The full bench of the Federal Court unanimously dismissed the appeal against an ATO ruling that Chevron used an intra-company loan as a means of shifting profits offshore and avoiding tax on its Australian income.
The ruling examined a high interest, $US2.5 billion loan from a Chevron subsidiary in the United States to Chevron Australia. The judgement related to an ‘internal refinancing’ of Chevron Australia’s debt to fund the acquisition of Texaco Australia after a global merger between Chevron and Texaco.
The loan, from a Chevron shell company, charged a 9% interest rate to its nominal Australian parent company Chevron Australia Holdings Pty Ltd.
The shell company obtained the money via a loan at an interest rate of just 1.2%
The loan had two impacts;
- It significantly reduced the tax paid by Chevron in Australia, as they were able to deduct interest repayments from its taxable income; and
- Allowed the US Chevron company to make big profits on the difference between the low borrowing rate of 1.2% and the high lending rate of 9%
No tax was paid in the US on the profits.

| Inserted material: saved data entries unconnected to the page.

DFT results

Crystal & Space group & Case & Method & Remark & Result & measured \\
\hline
tetragonal AuIn$_{5}$Se$_{8}$ & P$\bar{4}$2m & - & r²SCAN and r²SCAN+rVV10 & has imaginary modes & optical dielectric constant 8.32; real part of the refractive index 2.88; birefringence 0.027; sub-gap reflectivity R 0.235; α$_{el}$ 66.3 Å³ per formula unit; highest infrared-active longitudinal optical mode frequency 234 cm^-1 & - \\
WO3 & P63/mcm & - & r²SCAN with spin–orbit coupling & - & thermopower S (undoped, a direction, 900 K) -319 μV K⁻¹; c-axis Seebeck coefficient α$_{c}$ (undoped, T = 900 K) -647 μV K⁻¹ & - \\
orthorhombic Ca(VO)$_{2}$(PO$_{4}$)$_{2}$ & Fdd2 & - & r²SCAN+U and HSE06 & - & max. thickness-shear k² 3.0 %; max. e31,f (clamped film) 0.59 C/m2; maximum harvesting FOM (e$_{31}$,f)²/(ε_0ε_r) 3.4 GPa & - \\
Hg3BeTe4 & P-43m & electrons & r²SCAN with spin–orbit coupling & The undoped crystal's own electrons and holes change the coefficient by 10 μV/K or more up to 10¹⁸ per cm³ at 600 K and up to 10¹⁸ at 900 K, and the second set's often at heavier doping and lower temperature too. Those values hang on the gap, and on giving electrons and holes the same relaxation time. r2SCAN usually makes a gap too narrow. HSE06 gives these bands a gap of 0.63 eV & maximum power factor per unit relaxation time (PF/τ) for Seebeck magnitudes ≥ 100 μV/K at room temperature 0.71 ×10¹⁰ W/(m K² s); maximum power factor per unit relaxation time (PF/τ) for Seebeck magnitudes ≥ 100 μV/K at 600 K 2.1 ×10¹⁰ W/(m K² s) & - \\
rhombohedral MgS & R3m & - & r2SCAN & signs depend on the cell's orientation & piezoelectric matrix element d$_{15}$ (strain-charge form) 8.5 pC/N; piezoelectric matrix element d$_{22}$ (strain-charge form) 1.9 pC/N; piezoelectric matrix element d$_{31}$ (strain-charge form) 3.9 pC/N; piezoelectric matrix element d$_{33}$ (strain-charge form) -8.1 pC/N & - \\
rhombohedral K$_{4}$La$_{3}$NpSe$_{8}$ & R$\bar{3}$m & - & r²SCAN+rVV10 & - & one-dimensional rms displacement of K atoms at 0 K 0.062 Å; one-dimensional rms displacement of La atoms at 0 K 0.037 Å; one-dimensional rms displacement of Np atoms at 0 K 0.033 Å; one-dimensional rms displacement of Se atoms at 0 K 0.045 Å & - \\
tetragonal LaPd$_{2}$Si$_{2}$ & I4/mmm & - & r2SCAN & - & a-axis resistivity at room temperature 25 micro-ohm cm; resistivity parallel to c at room temperature 11 micro-ohm cm & - \\
K4CdAs2 & R-3m & - & r²SCAN and r²SCAN+rVV10 & - & optical dielectric constant 4.74; phonon contribution to the static permittivity 2.99; real part of the refractive index 2.18; birefringence 0.413; sub-gap reflectivity R 0.137; α$_{el}$ 34.8 Å³ per formula unit & - \\
monoclinic Y$_{4}$N$_{2}$Te$_{2}$Se & C2/m & - & HSE06 with spin–orbit coupling & - & intrinsic carrier conc. (T = 600 K) 3.3e+15 per cm³; intrinsic carrier conc. (T = 900 K) 2e+17 per cm³ & - \\
monoclinic InGa$_{3}$N$_{4}$ & Cm & - & r2SCAN & - & one-dimensional rms displacement of In atoms at 0 K 0.033 Å; one-dimensional rms displacement of Ga atoms at 0 K 0.036 Å; one-dimensional rms displacement of N atoms at 0 K 0.050 Å & - \\
orthorhombic BaIn$_{2}$O$_{4}$ & Pnma & - & r2SCAN & - & rms displacement of O along the a axis at 298 K 0.080 Å; rms displacement of O along the b axis at 298 K 0.076 Å; root mean square atomic displacement (O, ∥ c, 298 K) 0.081 Å & - \\
TmCrO4 & I4122 & - & r²SCAN+U & 4f levels left out & energy above the ground-state hull 0.0 meV atom⁻¹; ρ 6.24 g/cm^3; net magnetisation without the 4f contribution 1 μB per formula unit & - \\
tetragonal K$_{3}$PdH$_{5}$ & P4/mbm & conduction-band electrons & HSE06 with spin–orbit coupling & - & maximum power factor per unit relaxation time (PF/τ) for Seebeck magnitudes ≥ 100 μV/K at room temperature 12 ×10¹⁰ W/(m K² s) & - \\
HfVSi2O7 & C2 & at 300 K & r²SCAN+U & - & lattice thermal conductivity κ$_{L}$ in the a direction 6.5 W/m-K; lattice contribution to the b-axis thermal conductivity 7.7 W/m-K; lattice thermal conductivity along the c axis 7.8 W/m-K & - \\
CaO & - & - & r2SCAN & - & average linear thermal expansivity at room temperature 11.6 ppm/K; mean CLTE, 300 K to 1000 K 13.0 ppm/K; coefficient of thermal expansion at room temperature in the full quasiharmonic approximation 12.2 ppm/K; mode-averaged Grüneisen parameter ⟨γ⟩ at room temperature 1.57; (∂P/∂T)_V at room temperature 3.9 MPa/K; volumetric expansion from zero-point vibrations relative to the static lattice 0.83 % of volume & linear thermal expansion coefficient 13 10⁻⁶/K (mean value up to 1200 C), Grüneisen parameter 1.27 \\
monoclinic Ni$_{2}$V$_{2}$O$_{7}$ & P2$_{1}$/c & - & r²SCAN+U & - & ΔE$_{f}$ -2.0 eV/atom & - \\
monoclinic Sr$_{2}$VO$_{3}$(PO$_{4}$) & Cm & - & r2SCAN & - & n$_{b}$ 1.700; n for E ∥ (θ = 2° from z, φ = 180° from x) 1.703; n for E ∥ (θ = 88° from z, φ = 0° from x) 1.739 & - \\
monoclinic C$_{5}$H$_{8}$BF$_{3}$N$_{2}$ & P2$_{1}$/m & - & r²SCAN+rVV10 & has imaginary modes & high-frequency edge of the phonon DOS 3297 cm^-1; maximum longitudinal phonon frequency at the Gamma point 3296 cm^-1 & - \\
BaTa2O3(PO4)2 & R-3m & - & r2SCAN & has imaginary modes & lowest phonon frequency ω$_{min}$ (imaginary shown as negative) -105 cm^-1; high-frequency edge of the phonon DOS 1201 cm^-1; maximum longitudinal phonon frequency at the Gamma point 1201 cm^-1 & - \\
cubic MgZrNi$_{4}$ & F$\bar{4}$3m & - & r2SCAN & - & ħΩ_p 2.7 eV; root-mean-square Fermi velocity 0.29 ×10⁶ m/s; ħω_ln 19 meV; α²F(ω)/ω-weighted RMS phonon energy 22 meV; λ⟨ω²⟩ 66 meV²; phonon energy at 50% of the integrated e-ph coupling strength λ 18 meV & - \\
cubic ZrV$_{2}$O$_{7}$ & Pa$\bar{3}$ & - & r2SCAN & - & high-frequency edge of the phonon DOS 1047 cm^-1; phonon band center 388 cm^-1; first-moment Debye temperature 744 K; max. phononic bandgap width 217 cm^-1; zero-point energy (ZPE) 72.2 meV atom⁻¹; isochoric specific heat capacity (298 K) 0.603 kJ/(kg K) & - \\
scheelite-type CaMoO4 & I41/a & - & r2SCAN & - & isochoric specific heat capacity (298 K) 0.561 kJ/(kg K) & - \\
rhombohedral KScS$_{2}$ & R$\bar{3}$m & at 600 K & r2SCAN & - & 3rd-order/2nd-order force ratio in percent for thermal displacements with classical statistics 27; percentage share of four-phonon interactions in the scattering of heat-conducting phonons 16; off-diagonal contribution to lattice thermal conductivity in percent 7 & - \\
beta-PtO$_{2}$ & Pnnm & hole transport & r²SCAN with spin–orbit coupling & The undoped crystal's own electrons and holes change the coefficient by 10 μV/K or more up to 10¹⁸ per cm³ at 600 K and up to 10²⁰ at 900 K, and the second set's often at heavier doping and lower temperature too. Those values, of which some even have their sign reversed, hang on the gap, and on giving electrons and holes the same relaxation time. r2SCAN usually makes a gap too narrow. HSE06 gives these bands a gap of 2.04 eV & thermopower at 900 K for a doping level of 1e+18 cm⁻³ -75 μV K⁻¹; thermopower at 900 K for a doping level of 1e+19 cm⁻³ 168 μV K⁻¹; thermopower at 900 K for a doping level of 1e+20 cm⁻³ 443 μV K⁻¹; thermopower at 900 K for a doping level of 1e+21 cm⁻³ 265 μV K⁻¹ & - \\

The full bench unanimously upheld the trial judge’s ruling that the loan was not a genuine ‘arm’s length’ transaction and breached transfer pricing provisions of tax legislation.
The court affirmed that it is a requirement that such loans don’t “exceed what would be regarded as an arm’s length price expected to be incurred between independent parties dealing with each other at arm’s length”.
So, what’s the big deal?
It’s likely that this ruling will hold the same implications for similar cases, essentially showing multinationals that similar tax avoidance schemes will fail to avoid tax liabilities in Australia.
Chevron has a much larger, $42 billion loan that is likely to face a similar outcome.
This is the first matter to reach an Australian court which tests how transfer pricing rules apply to interest paid on a cross-border party loan.
The ATO will shortly release ‘detailed guidance to help companies with related party loans comply with Australia’s transfer pricing rules’
Chevron is considering an appeal to the High Court.